Sometimes I felt I was working on tasks in the dark.
Fortunately, my professor had warned me the world is tough - I just didn't know how tough. Now I know.
Scott Leung, Hong Kong Baptist University
Encourage students to donate blood
Schools should encourage students to donate blood. The Hong Kong Red Cross allows any Hong Kong citizen who is 16 or older to give blood.
Encouraging teenagers to donate their blood is, I think, a good way for young people to realise that they are taking on social responsibilities.
Perhaps we may feel a little pain when giving blood, but we are saving people's lives.
For students, assuming social responsibilities is a first step to becoming confident adults and eventually entering a public working environment.
Chocolate Wong, Fung Kai Liu Man Shek Tong Secondary School
Gang brawls seem to have become a serious problem in recent years. There are not only triad fights; some brawlers are students.
It seems that students have got the message that violence can solve problems following exposure to movies or television dramas about triads.

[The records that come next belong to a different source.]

| 449.12 | A | 451.16 | 447.11 | 4.37 ± 0.08 | 0.38 | F 77%; bends Si₂OF₁₀ groups |
| 450.44 | A | 452.82 | 448.10 | 5.10 ± 0.08 | 0.44 | F 82% |
| 451.86 | A | 453.86 | 449.85 | 4.33 ± 0.12 | 0.37 | F 83%; bends Si₂OF₁₀ groups |
| 454.89 | A | 457.32 | 452.48 | 5.22 ± 0.10 | 0.44 | F 82%; bends Si₂OF₁₀ groups |
| 456.65 | A | 459.48 | 453.83 | 6.11 ± 0.13 | 0.52 | F 69%, Li 16%; bends Si₂OF₁₀ groups |
| 458.10 | A | 460.09 | 456.09 | 4.32 ± 0.13 | 0.36 | F 81% |
| 461.34 | A | 463.70 | 458.98 | 5.10 ± 0.12 | 0.43 | F 74%, Li 16% |
| 462.32 | A | 464.35 | 460.30 | 4.37 ± 0.09 | 0.36 | F 81%; bends Si₂OF₁₀ groups |
| 465.83 | A | 468.23 | 463.44 | 5.18 ± 0.13 | 0.43 | F 79% |
| 468.50 | A | 471.73 | 465.27 | 6.99 ± 0.17 | 0.57 | F 73%, Li 20% |
| 472.09 | A | 474.77 | 469.45 | 5.75 ± 0.10 | 0.47 | F 79% |
| 474.36 | A | 476.88 | 471.86 | 5.43 ± 0.12 | 0.44 | F 79% |
| 479.09 | A | 482.31 | 475.94 | 6.89 ± 0.08 | 0.55 | F 81% |
| 482.52 | A | 486.24 | 478.82 | 8.02 ± 0.18 | 0.64 | F 61%, Li 30% |
| 483.19 | A | 487.14 | 479.28 | 8.49 ± 0.17 | 0.68 | F 71%, Li 15% |
| 484.47 | A | 488.35 | 480.63 | 8.34 ± 0.16 | 0.66 | F 65%, Li 24% |
| 487.16 | A | 489.91 | 484.44 | 5.92 ± 0.11 | 0.47 | F 80%; bends Si₂OF₁₀ groups |
| 489.21 | A | 492.82 | 485.60 | 7.81 ± 0.17 | 0.62 | F 73%, Li 18% |
| 492.97 | A | 497.68 | 488.25 | 10.20 ± 0.27 | 0.80 | F 46%, Li 45% |
| 493.50 | A | 497.21 | 489.83 | 7.97 ± 0.16 | 0.62 | F 60%, Li 22% |
| 498.03 | A | 502.81 | 493.27 | 10.30 ± 0.22 | 0.80 | F 64%, Li 30% |
| 500.61 | A | 505.45 | 495.76 | 10.46 ± 0.26 | 0.81 | F 52%, Li 40% |
| 502.87 | A | 506.37 | 499.36 | 7.58 ± 0.21 | 0.58 | F 65%, Li 19% |
| 504.61 | A | 507.61 | 501.60 | 6.50 ± 0.16 | 0.50 | F 66%, Li 19% |
| 508.20 | A | 512.06 | 504.34 | 8.34 ± 0.20 | 0.63 | F 49%, Li 26%, O 16% |
| 515.16 | A | 518.85 | 511.50 | 7.94 ± 0.15 | 0.59 | F 44%, O 23%, Li 18% |
| 520.87 | A | 523.33 | 518.45 | 5.27 ± 0.09 | 0.39 | F 50%, O 27%; bends Si₂OF₁₀ groups |
| 523.35 | A | 526.76 | 519.92 | 7.39 ± 0.20 | 0.54 | F 46%, Li 29% |
| 528.90 | A | 531.90 | 525.92 | 6.46 ± 0.15 | 0.47 | F 40%, Li 28%, Si 21% |
| 532.79 | A | 535.08 | 530.52 | 4.92 ± 0.11 | 0.36 | F 45%, O 34%; bends Si₂OF₁₀ groups |
| 534.68 | A | 537.56 | 531.82 | 6.19 ± 0.12 | 0.45 | F 45%, O 27%, Li 19%; bends Si₂OF₁₀ groups |
| 542.16 | A | 546.81 | 537.55 | 10.00 ± 0.21 | 0.71 | F 45%, Li 32%, O 17% |
| 547.54 | A | 552.24 | 542.84 | 10.17 ± 0.23 | 0.72 | F 38%, Li 38% |
| 549.45 | A | 553.71 | 545.22 | 9.17 ± 0.19 | 0.64 | F 44%, Li 36% |
| 560.61 | A | 566.32 | 554.92 | 12.32 ± 0.28 | 0.85 | Li 53%, F 39% |
| 563.68 | A | 567.57 | 559.78 | 8.42 ± 0.20 | 0.58 | F 37%, Li 30%, O 27% |
| 569.37 | A | 574.83 | 563.86 | 11.86 ± 0.34 | 0.80 | Li 68%, F 24% |
| 591.94 | A | 599.56 | 584.36 | 16.43 ± 0.34 | 1.07 | Li 66%, F 27% |
| 602.17 | A | 607.32 | 596.99 | 11.16 ± 0.30 | 0.71 | Li 55%, F 33% |
| 605.39 | A | 608.05 | 602.73 | 5.75 ± 0.14 | 0.37 | F 70%; stretches Si–F |
| 612.80 | A | 616.80 | 608.78 | 8.67 ± 0.24 | 0.55 | F 63%, Li 18%; stretches Si–F |
| 616.42 | A | 619.68 | 613.14 | 7.07 ± 0.19 | 0.44 | F 74%; stretches Si–F |
| 620.00 | A | 622.94 | 617.07 | 6.34 ± 0.15 | 0.39 | F 78%; stretches Si–F |
| 623.01 | A | 628.33 | 617.71 | 11.47 ± 0.25 | 0.71 | F 44%, Li 42% |
| 626.83 | A | 631.59 | 622.10 | 10.26 ± 0.21 | 0.63 | F 54%, Li 33%; stretches Si–F |
| 635.80 | A | 640.81 | 630.77 | 10.85 ± 0.28 | 0.66 | F 48%, Li 29%, Si 21%; stretches Si–F |
| 641.46 | A | 646.78 | 636.14 | 11.50 ± 0.27 | 0.69 | Li 38%, F 37%, Si 24% |
| 661.31 | A | 664.57 | 658.00 | 7.10 ± 0.22 | 0.41 | Si 53%, F 29%, Li 17%; stretches Si–F out of phase |
| 675.05 | A | 675.62 | 674.47 | 1.25 ± 0.06 | 0.07 | Si 63%, F 35%; stretches Si–F out of phase |
| 683.67 | A | 687.68 | 679.61 | 8.72 ± 0.27 | 0.49 | Si 49%, F 31%, Li 19%; stretches Si–F out of phase |
| 684.16 | A | 686.95 | 681.32 | 6.08 ± 0.21 | 0.34 | Si 60%, F 35%; stretches Si–F out of phase |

Despite strict rules in schools, student brawls are becoming more frequent. I think schools should do more to teach students how to respect each other. Perhaps social workers - who might have a better understanding of problems facing students - could be invited to give talks.
We need to take action before this problem gets worse.
Chan Ka-hing, King Ling College
Young people these days think they have the right to determine their own future. The result is under-aged pregnancies and youngsters getting in trouble with the law.
I think the main problem is they don't realise how important the decisions they are making for themselves are.
Take teenage pregnancies. Not so long ago, the subject was taboo. But now we hear about it a lot, as much as we do about school bullying and mental illness. The media discusses it openly, and it has featured in a television series, Mother at 14, and in the movie Juno.
But we still need to counter the misconception that it is normal to be sexually active under the age of 16. Parents and our educators need to help young people learn to act responsibly.